It is the responsibility of both the landlord and the tenant to maintain a habitable dwelling, but when there is a breakdown in communication, problems can brew and quickly escalate.
At the end of the day, rental property owners, real estate professionals, Bornstein Law and our property management arm, Bay Property Group, are in the same business. It boils down to managing relationships. Some are more difficult to manage than others.
After being inserted into thousands of problematic landlord-tenant relationships, the underlying cause in a staggering number of these cases is a lack of communication in many forms. Inspections of the rental property, or lack thereof, can serve as a perfect nest for this insidious miscommunication.
Often, the condition of the property is not brought into the light of day, and the culpability can rest with the landlord, tenant, or both parties who share the dual responsibility to create and maintain a “healthy home,” the term embraced by rental inspection programs.
Let’s talk about potential gaffes in the communication around inspections, starting with the tenant who has a responsibility to report maintenance issues.
Tenants can put shade on the property
Not uncommonly, tenants obstruct access to the rental property to conceal what is going on inside, and this becomes a cat and mouse game with the landlord. Whether it is because of nefarious activity, damage to the dwelling, or substandard conditions, we have seen tenants go to great lengths to keep their abode away from prying eyes.
Indeed, so adamant are some tenants in denying access to the unit, we have observed some who refuse to let in exterminators to remediate a bed bug infestation. Read our article on this subject
With the limited stock of affordable housing, we also see tenants who don’t want to initiate inspections or subsequent repairs for fear they will be displaced – they don’t want to stir up any dust.
Still other tenants are who we would call “silent tenants” who are too busy to engage with the landlord and, despite numerous notices, do not allow contractors access to their unit to make repairs.
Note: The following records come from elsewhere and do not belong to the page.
{"formula": "Co3WTi4", "sg": "P4/mmm, tetragonal", "xc": "DFT-PBEsol", "density of states within about 0.4 eV of the Fermi energy [states/eV per atom]": 1.011}
{"formula": "Al3Ni2Ce", "sg": "P6/mmm, hexagonal", "case": "neutral point defect Va_{Ce}, 36-atom simulation cell", "xc": "hybrid DFT (HSE06)", "density of states within about 0.4 eV of the Fermi energy [states/eV per atom]": 0.609}
{"formula": "PdZr2Ge2", "sg": "C2/m, monoclinic", "case": "neutral point defect Va_{Zr} (15-fold site), 30-atom simulation cell", "xc": "DFT (r2SCAN)", "density of states within about 0.4 eV of the Fermi energy [states/eV per atom]": 0.480}
{"formula": "LaCuO3", "sg": "R-3c", "case": "Ni substituting for Cu, 1 in 8", "xc": "hybrid DFT (HSE06)", "remark": "doubtful: the cells may differ in a second way, such as a distortion that only some of them made, so their differences needn't come from the stated change", "density of states within about 0.4 eV of the Fermi energy [states/eV per atom]": 0.110}
{"formula": "Si5C", "sg": "P-4m2", "case": "B substituting for C, 1 in 8", "xc": "hybrid DFT (HSE06)", "density of states within about 0.4 eV of the Fermi energy [states/eV per atom]": 0.067}
{"formula": "CuRuSc4", "sg": "P4/mmm, tetragonal", "xc": "DFT-PBEsol", "density of states within about 0.4 eV of the Fermi energy [states/eV per atom]": 1.065}
{"formula": "Hf5CuPb3", "sg": "P63/mcm", "case": "Sb substituting for Pb, 1 in 12", "xc": "r2SCAN+SOC", "density of states within about 0.4 eV of the Fermi energy [states/eV per atom]": 0.671}
{"formula": "NbCo5", "sg": "F-43m", "case": "Mo substituting for Nb, 1 in 4", "xc": "DFT-PBEsol", "density of states within about 0.4 eV of the Fermi energy [states/eV per atom]": 1.427, "spin polarisation in the vicinity of the Fermi level [%]": -56.23, "total spin magnetic moment of the cell [Bohr magnetons]": 20.17, "largest single-site spin moment (m_max) [Bohr magnetons]": 1.542}
{"formula": "Ti2Mo3Si3", "sg": "C2/c", "case": "Hf substituting for Ti, 1 in 8", "xc": "DFT (r2SCAN)", "density of states within about 0.4 eV of the Fermi energy [states/eV per atom]": 0.580}
{"formula": "1T-platinum diselenide", "xc": "SCAN+rVV10", "density of states within about 0.4 eV of the Fermi energy [states/eV per atom]": 0.133}
{"formula": "hP12-WB2", "sg": "P63/mmc", "case": "Se substituting for B (site 3 of 3), 1 in 32", "xc": "DFT-PBEsol", "density of states within about 0.4 eV of the Fermi energy [states/eV per atom]": 0.270}
{"formula": "Co11Pb3Si2", "sg": "P4/mmm", "xc": "hybrid DFT (HSE06)", "density of states within about 0.4 eV of the Fermi energy [states/eV per atom]": 0.232, "spin polarisation in the vicinity of the Fermi level [%]": -1.53, "largest single-site spin moment (m_max) [Bohr magnetons]": 2.171}
{"formula": "ordered Sr4As0.5P2.5", "sg": "I-4, tetragonal", "xc": "DFT (LDA)", "density of states within about 0.4 eV of the Fermi energy [states/eV per atom]": 0.871}
{"formula": "AlRu4Nb2Ti", "sg": "R-3m, rhombohedral", "case": "neutral point defect Ru_{Al}, 32-atom simulation cell", "xc": "hybrid DFT (HSE06)", "density of states within about 0.4 eV of the Fermi energy [states/eV per atom]": 0.234}
{"formula": "GaIn2BSb4", "sg": "Pmm2, orthorhombic", "case": "point defect Pb_{In}, 1-in-8 replacement", "xc": "DFT (r2SCAN)", "density of states within about 0.4 eV of the Fermi energy [states/eV per atom]": 0.161}
{"formula": "Nb3TiC3", "sg": "R3m, rhombohedral", "case": "neutral point defect Va_{Ti}, 28-atom simulation cell", "xc": "r2SCAN+SOC", "density of states within about 0.4 eV of the Fermi energy [states/eV per atom]": 0.463}
{"formula": "ReMoS3Se", "sg": "Cm, monoclinic", "case": "neutral point defect Va_{S} (site 3 of 6), 24-atom simulation cell", "xc": "optB88-vdW", "density of states within about 0.4 eV of the Fermi energy [states/eV per atom]": 0.381}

Concerns of illegal immigrants
Tenants who do not have legal immigration status can be especially prone to burrow into the unit quietly and hesitate to report maintenance issues because they do not want to draw attention, a perceived threat that has been made all the more real by recent ICE raids. Rental housing providers should be aware that immigration status cannot be used as leverage against residents, a topic we took on in our article on what the immigration debate means for rental housing providers.
The cloth cuts both ways, so we pivot to the landlord’s role in ascertaining the condition of the building.
We have said in many venues, such as policing your rental units to identify unauthorized short-term rental activity, that owners or their agents should be the eyes and ears of their property. Although on-site inspections are usually conducted annually, an ironclad lease can stipulate to only two inspections in a year.
Of course, the landlord can get a glimpse into the condition of their property by making necessary or agreed repairs, decorations, alterations or improvements, assuming the tenant has not put up roadblocks as discussed above.
We hasten to say that in many rent-controlled jurisdictions, a failure to give the landlord proper access to inspect or repair the unit constitutes a “just cause” for eviction.
Some landlords avail themselves of Health and Safety Code Section 13113.7 and 13260 to repair, test, and/or maintain smoke or carbon monoxide detectors, but we urge caution when using vehicles such as this, because the excessive “dropping in” can interfere with the tenant’s right to quiet enjoyment and create hard feelings between the landlord and tenant, something we punctuated in our earlier article. We would also be remiss to say that, barring an emergency, landlords must give proper notice to enter the unit regardless of the reasoning to enter.
In a perfect world, rental property owners or managers would routinely inspect their properties, tenants would take good care of their units, alert the landlord/manager to any maintenance issues, and allow access to make repairs. Yet, it is not a perfect world we live in and there are plenty of opportunities for failures in inspecting or reporting.
These errors have reared its ugly head in many forms. An overwhelming number of blight complaints, health risks attendant to older housing stock, and recent infernos have forced cities to take a hard look at measures to ensure the livability of tenants by creating proactive inspection programs that identify potential hazards early on.
Of course, the tragic Ghost Ship fire in Oakland is seared into memory and has served as an impetus to these programs, as well as lead poisoning and other risks that threaten the most vulnerable populations, concerns articulated in this moving video by the Healthy Homes Department of Alameda County.
Many of these initiatives have a component of “self-certification,” the process by which landlords religiously make inspections, but are subject to random, proactive audits by the city.
Substandard conditions are not acceptable, but now is not the time for finger-pointing. Bornstein Law has always operated on the presumption there are good landlords and bad landlords and in like fashion, good tenants and bad tenants. Yet, we maintain that the vast majority of rental property owners are studious landlords who take good care of their properties and tenants, and so they should not be shouldered with an inordinate amount of blame.
Many problems can be avoided by being tethered to a law firm specializing in managing landlord-tenant relationships and, much like the spirit of proactive rental inspection programs, solve problems before they are enlarged.